Your assignment
Where a line below holds the string "atom", copy that line.

————————

Calculated properties

LAK gives mullite-type Bi2Fe4O9 a volume of 14.0 Å³/atom. In experiments on it, the volume is 13.34 Å³/atom (diffraction).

First-principles data

[HSE06] MgZnO2 (Pmmn), +3% biaxial strain in the (100) plane: calculated bandgap = 3.88 eV [experiment: MgZnO2 (alloy, P63mc): band gap = 4.5 eV (film)]
[r²SCANh] Lu2S2Te (P-3m1): calculated bandgap = 2.38 eV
[DFT (PBEsol)] Cu₂HgPbSe₂Te₂ (space group C2): formation energy per atom = -0.12 eV atom⁻¹
[AM05] Tl₂ZnSnSe₄ (space group I4̄2m): formation energy per atom = -0.46 eV atom⁻¹
[PET-OMat-S (machine-learned potential)] Ce₂Cu₂Cd (space group Immm): formation energy per atom = -0.13 eV atom⁻¹
[DFT-LDA] VAu₅As (space group P4/mmm) (remark: not the ground state): formation energy per atom = 0.16 eV atom⁻¹
[r2SCAN meta-GGA] Na₂Rb₂TeSe (space group Imma) (remark: doubtful: it includes the strain energy of another functional's geometry): formation energy per atom = -1.17 eV atom⁻¹
[r2SCAN meta-GGA] K2GeBr4 (space group I4/mmm): formation energy per atom = -1.46 eV atom⁻¹
[SCAN+rVV10] NbZr₃SnO₁₀ (space group R3m) (remark: doubtful: it includes the strain energy of another functional's geometry): formation energy per atom = -3.18 eV atom⁻¹
[r2SCAN+SOC] Hf₄InGaC₂ (space group R3̄m) (remark: doubtful: it includes the strain energy of another functional's geometry): formation energy per atom = -0.84 eV atom⁻¹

Q: What does HISS+SOC give for Mg2Cd3STe4 (Cm)?
A: The theoretical smallest direct gap is 2.157 eV.

Q: What does EAM (force field) give for AlPt13Pd2 (P4/mmm) (far pair)?
A: The interaction energy of the pair (negative for attraction) is 0.016 eV.

Task: estimate the DFT (r2SCAN) result for a neutral vacant O site (Va_{O}) (site 3 of 8) in ordered Mg0.375Zn0.625O (Pm) (32-atom cell, from the pure elements).
Answer: formation energy 5.90 eV

Q: What does DFT (r2SCAN) give for BaAg2Al2 (100) (I4/mmm) (4.4 Å film)?
A: The work function is 2.84 eV.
Simulation summary

r2SCAN meta-GGA gives RaTe2O5 (space group #19) a net magnetization of 0.00 μB/atom.

r2SCAN meta-GGA gives YCdTl2 (space group #225) a net magnetization of 0.00 μB/atom.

————————

Task output
LAK gives mullite-type Bi2Fe4O9 a volume of 14.0 Å³/atom. In experiments on it, the volume is 13.34 Å³/atom (diffraction).
[DFT (PBEsol)] Cu₂HgPbSe₂Te₂ (space group C2): formation energy per atom = -0.12 eV atom⁻¹
[AM05] Tl₂ZnSnSe₄ (space group I4̄2m): formation energy per atom = -0.46 eV atom⁻¹
[PET-OMat-S (machine-learned potential)] Ce₂Cu₂Cd (space group Immm): formation energy per atom = -0.13 eV atom⁻¹
[DFT-LDA] VAu₅As (space group P4/mmm) (remark: not the ground state): formation energy per atom = 0.16 eV atom⁻¹
[r2SCAN meta-GGA] Na₂Rb₂TeSe (space group Imma) (remark: doubtful: it includes the strain energy of another functional's geometry): formation energy per atom = -1.17 eV atom⁻¹
[r2SCAN meta-GGA] K2GeBr4 (space group I4/mmm): formation energy per atom = -1.46 eV atom⁻¹
[SCAN+rVV10] NbZr₃SnO₁₀ (space group R3m) (remark: doubtful: it includes the strain energy of another functional's geometry): formation energy per atom = -3.18 eV atom⁻¹
[r2SCAN+SOC] Hf₄InGaC₂ (space group R3̄m) (remark: doubtful: it includes the strain energy of another functional's geometry): formation energy per atom = -0.84 eV atom⁻¹
Task: estimate the DFT (r2SCAN) result for a neutral vacant O site (Va_{O}) (site 3 of 8) in ordered Mg0.375Zn0.625O (Pm) (32-atom cell, from the pure elements).
r2SCAN meta-GGA gives RaTe2O5 (space group #19) a net magnetization of 0.00 μB/atom.
r2SCAN meta-GGA gives YCdTl2 (space group #225) a net magnetization of 0.00 μB/atom.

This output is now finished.